Mormon-owned Brigham Young University has long been known for their dubious handling of sexual assault reporting. Until now, it has been common for the school to closely investigate anyone reporting an assault for violations of the school’s honor code. The school’s honor code, which is mandatory for all attendees and strictly so for anyone living on campus, prohibits sexual activity and substance use, even alcohol, in keeping with the school’s religious leanings.
The school has always maintained that its honor-code investigations are entirely separate from federal Title IX inquiries (in-house sexual assault falls under Title IX). But investigations found that it was common for the on-campus Title IX office to share names and details with the honor-code office. There are also allegations that local police have also been improperly sharing information.

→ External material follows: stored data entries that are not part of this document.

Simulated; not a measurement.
{"formula": "BaSrMnZn2As2O2", "space_group": "I4mm", "property": "magnetic moments under pressure", "method": {"name": "r²SCAN, from cells of slightly less and more volume with the shape and atoms relaxed, at 0 K", "program": "dft", "known_error": "In our tests of r²SCAN on three strongly magnetic metals, the net moment's fall with pressure was within 12% of the measured one in two of them, but three times too small in YFe₂, and in 29 crystals whose d ln m/d ln V was 1 or more, another meta-GGA found no magnetic order in half, and typically differed by a factor of two in the rest."}, "notes": ["The remaining notes are on the crystal's structure and ground state.", "r²SCAN can give a metal moments that are too large, or that the real one lacks, and can choose the wrong order."], "caution": "The crystal's structure or ground state is in some doubt; see the notes after the results.", "values": {"log_moment_slope_with_log_volume": 0.11, "hydrostatic_bulk_modulus_GPa": 67.8}, "structure": {"cell": {"a": 4.176, "c": 19.122}, "sites": [["Ba", "2a", 0, 0, 0], ["Sr", "2a", 0, 0, 0.1781], ["Mn", "2a", 0, 0, 0.6013], ["Zn", "4b", 0, 0.5, 0.3344], ["As", "2a", 0, 0, 0.411], ["As", "2a", 0, 0, 0.7561], ["O", "4b", 0, 0.5, 0.0959]], "relaxed_in": "r²SCAN", "starting_structure": "a calculated one from the Open Quantum Materials Database"}, "ground_state": {"method": "r²SCAN", "program": "dft", "energy_above_hull_meV_per_atom": 25, "magnetic_order": "antiferromagnetic", "kind_of_order_is_decided_in_this_method": false}, "notes_on_the_results": {"notes": ["With 2% less and more volume (steps of 0.02 in ln V), and the shape and atoms relaxed, in the same magnetic order, the pressure changes by +1.42 and −1.29 GPa, which is a bulk modulus of 67.8 GPa. Each 1% of volume changes a by 0.22% and c by 0.56%.", "The integral of the spin density's size, which is 0.54 μB per atom, changes by −0.20% when squeezed and by +0.24% when stretched, so d ln m/d ln V is 0.11.", "The remaining notes are on the crystal's structure and ground state.", "The magnetic order is undecided, since the lowest states are too close to rank with confidence."]}, "run_times": {"this_property": ["r²SCAN relaxation in a fixed cell, 5 runs (18 atoms, 288 k-points, spin-polarised): from 41 s (2 steps) to 64 s (4 steps) on 16 vCPUs (AMD EPYC), summing to 4.4 min."]}}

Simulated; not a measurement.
{"formula": "Zr3Ti3Ge2Si", "space_group": "P-62m", "property": "orbital make-up of the electronic states", "method": {"name": "r²SCAN, with Löwdin's projections of the states", "program": "our DFT code", "known_error": "In our tests on 61 crystals, our DFT code and VASP agreed within 0.05 eV on a centre and 1 point on a share nine times in ten, but another choice of orbitals often changes a share by 10 to 60% of itself, and typically moves a centre by 0.1 eV, or by 0.3 for an early metal's d and 0.7 for a metal's p."}, "notes": ["Our DFT code projects the states on free atoms' orbitals, made orthogonal by Löwdin's method, and our own script averages over energy, so counts and shares are approximate.", "A shell's centre is the mean energy of the middle 80% of its filled states, over all its element's atoms, and its marks are the means around their 10% and 90% points. Its count includes its share of the bonds, so a formally empty shell has one too.", "Energies are from the Fermi level, and states are counted down to −17 eV. A shell may have gaps between its marks, so its centre is a mean and needn't be a level. Weight in a distant band can pull a mark far out, and the centre too.", "Densities of states are of both spins, and are converged to about 5%, except beside narrow peaks and in dips. Those at the Fermi level are averaged over about 0.1 eV, so beside a steep edge they take in its tail.", "The rest of the states lies in shells that aren't named, such as most elements' outer s, or in no orbital, as between the atoms. Most metals' empty p shells aren't projected on, so their neighbours' counts and shares take in part of that weight."], "values": {"filled_shells": {"Zr 4d": {"electrons_per_atom": 3.2, "centre_eV": -1.56, "lower_mark_eV": -5.1, "upper_mark_eV": -0.3}, "Ti 3d": {"electrons_per_atom": 2.9, "centre_eV": -1.26, "lower_mark_eV": -3.9, "upper_mark_eV": -0.2}, "Ge 4s": {"electrons_per_atom": 1.3, "centre_eV": -8.75, "lower_mark_eV": -9.5, "upper_mark_eV": -7.0}, "Ge 4p": {"electrons_per_atom": 3.2, "centre_eV": -2.6, "lower_mark_eV": -4.2, "upper_mark_eV": -1.3}, "Si 3p": {"electrons_per_atom": 3.1, "centre_eV": -2.85, "lower_mark_eV": -4.3, "upper_mark_eV": -1.6}}, "states_at_the_fermi_level_per_eV_per_atom": 0.53, "mean_states_per_eV_per_atom_in_ranges_from_the_fermi_level": {"−1.5 to 0 eV": 0.94, "−0.3 to 0 eV": 0.83, "0 to 0.3 eV": 0.4, "0 to 1.5 eV": 0.72}, "shares_at_the_fermi_level_percent": {"Ti 3d": 50, "Zr 4d": 39, "Ge 4p": 5, "Si 3p": 1, "the rest": 5}, "states_at_the_fermi_level_per_eV_per_atom_of_its_element": {"Zr 4d": 0.63, "Ti 3d": 0.8, "Ge 4s": 0.005, "Ge 4p": 0.12, "Si 3p": 0.034}}, "structure": {"cell": {"a": 7.048, "c": 3.754}, "sites": [["Zr", "3f", 0.4037, 0, 0], ["Ti", "3g", 0.7579, 0, 0.5], ["Ge", "2d", "1/3", "2/3", 0.5], ["Si", "1a", 0, 0, 0]], "relaxed_in": "r²SCAN", "starting_structure": "a calculated one from the Open Quantum Materials Database"}, "ground_state": {"method": "r²SCAN", "program": "our DFT code", "energy_above_hull_meV_per_atom": 0, "magnetic_order": "none"}, "notes_on_the_results": {"notes": ["Within 1.5 eV of the Fermi level the density of states, per eV and atom and averaged over about 0.1 eV, is highest (1.89) at +1.00 eV. It stays above half of that from +0.83 to +1.23 eV. Within 1.5 eV of the Fermi level it is lowest (0.16) at −1.25 eV."]}, "run_times": {"this_property": ["Our DFT code, r²SCAN single point with density of states (9 atoms, 360 k-points, 2,178-point k-mesh for the density of states): 25 s on 16 vCPUs (AMD EPYC)."]}}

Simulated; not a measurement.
{"formula": "BaMoO3", "space_group": "Pm-3m", "property": "phonon-limited electrical resistivity", "method": {"name": "An attempt at harmonic phonons and their coupling to each spin's electrons by linear response in PBEsol, without spin–orbit coupling", "program": "dft", "known_error": "It leaves out magnons and disorder of the spins, and in our tests it gave 0.24 to 0.79 times the measured resistivities of seven magnets that are ordered at 300 K, and Fe's current a polarisation of 21%, against 77% measured in a film (arXiv:2412.20531)."}, "notes": ["It's in PBEsol since the DFT code's linear response in r²SCAN doesn't take magnets.", "The remaining notes are on the crystal's structure and ground state.", "Without a U, r²SCAN can turn an insulating oxide or halide with moments into a metal.", "r²SCAN can give a metal moments that are too large, or that the real one lacks, and can choose the wrong order."], "caution": "The crystal's structure or ground state is in some doubt; see the notes after the results.", "values": {"resistivity_300K_microohm_cm": null}, "structure": {"cell": {"a": 4.054}, "sites": [["Ba", "1a", 0, 0, 0], ["Mo", "1b", 0.5, 0.5, 0.5], ["O", "3c", 0, 0.5, 0.5]], "relaxed_in": "r²SCAN", "starting_structure": "a calculated one from the Materials Project"}, "ground_state": {"method": "r²SCAN", "program": "dft", "energy_above_hull_meV_per_atom": 0, "magnetic_order": "antiferromagnetic"}, "notes_on_the_results": {"notes": ["No value is given. PBEsol loses its moments, so the response would be of another state than the ground state's. Either state may be the real one.", "The remaining notes are on the crystal's structure and ground state.", "In its magnetic order, a distortion strains the crystal by up to 1.0%, which is averaged out in the structure that is given."]}, "run_times": {"this_property": ["PBEsol single point, 3 runs (10 atoms): from 8 s (72 k-points, spin-polarised) to 16 s (648 k-points, spin-polarised) on 4 vCPUs, summing to 32 s.", "PBEsol relaxation, 2 runs (10 atoms, 5 steps): 9 s (648 k-points) and 13 s (300 k-points, spin-polarised) on 16 vCPUs.", "Together these used 8.0 vCPU-minutes."]}}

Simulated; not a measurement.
{"formula": "BaIrSn", "space_group": "C2/m", "property": "Mössbauer parameters", "of": {"nucleus": "119Sn"}, "method": {"name": "r²SCAN", "program": "dft", "known_error": "In our tests its isomer shifts missed 27 measured ones by 0.12 mm/s on average, and its splittings were typically a quarter off, and too large for tin(II)."}, "notes": ["The parameters are for atoms at rest. Velocities are for the γ ray of 23.87 keV. The splitting has the sign of eQVzz, for the excited level's tabulated quadrupole moment Q of −132 mb (Stone, IAEA, INDC(NDS)-0833, 2021).", "The isomer shift is against CaSnO₃ or SnO₂, from the density at the nucleus by a straight line that is fitted to the measured shifts of 27 sites. How well it ranks similar crystals hasn't been tested.", "Spin–orbit coupling is left out, which can move the gradients at and beside Ir and Sn. In our tests it moved some heavy elements' by next to nothing, and Bi's in Bi₂Se₃ by over half."], "structure": {"cell": {"a": 12.677, "b": 4.599, "c": 6.009, "beta": 99.96}, "sites": [["Ba", "4i", 0.12, 0, 0.3349], ["Ir", "4i", 0.207, 0, 0.9008], ["Sn", "4i", 0.4011, 0, 0.1626]], "relaxed_in": "r²SCAN", "starting_structure": "a calculated one from the Alexandria database"}, "values": {"sites": {"Sn": {"isomer_shift_mm_per_s": 1.88, "quadrupole_splitting_mm_per_s": -1.61, "Vzz_1e21_V_per_m2": 18.0, "asymmetry": 0.69, "Vzz_axis": "at 82° to its shortest bond (to Ir)"}}}, "ground_state": {"method": "r²SCAN", "program": "dft", "energy_above_hull_meV_per_atom": 21, "magnetic_order": "none"}, "notes_on_the_results": {"notes": ["By Löwdin's projections, Sn's valence shell holds 1.41 s and 2.82 p electrons, of which the p orbital along the axis of Vzz holds 0.87 electrons, and the two across it 0.97 each on average. These counts move charge from anions to cations, so they compare only between sites with like neighbours, and to about 0.03 electron. In our tests an imbalance of under 0.2 electron followed the gradient poorly. In a few test crystals an s electron was worth about +3.6 mm/s of shift, and a p electron −0.4."]}, "run_times": {"this_property": ["r²SCAN single point with electric field gradients, 2 runs (6 atoms): 16 s (1,200 k-points) and 21 s (2,520 k-points) on 16 vCPUs (AMD EPYC).", "r²SCAN single point (6 atoms, 576 k-points): 35 s on 4 vCPUs (AMD EPYC).", "Together these used 12 vCPU-minutes."]}}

The result of that sharing is that a student trying to report their own assault could wind up penalized or expelled for activities unrelated to the school, even if they kept them discreet. This, of course, discouraged reports. One student who came forward was subjected to a two-month probation while she was investigated, without apology when she was eventually cleared.
After several students and alumni have come forward to the media about similar experiences, BYU has finally made a commitment to change in order to better protect its students. A faculty council has made a series of recommendations with student input, and the school seems to be listening. The names of victims are now specifically forbidden from being given to the honor code office, and an honor code amnesty clause is in progress. The university is also hiring victims advocates to provide an additional layer of confidentiality between victims and the school.
More than 200 universities across the country are currently under investigation for their handling of sexual assault on campus. It is reassuring to see one of the worst offenders taking such a large step.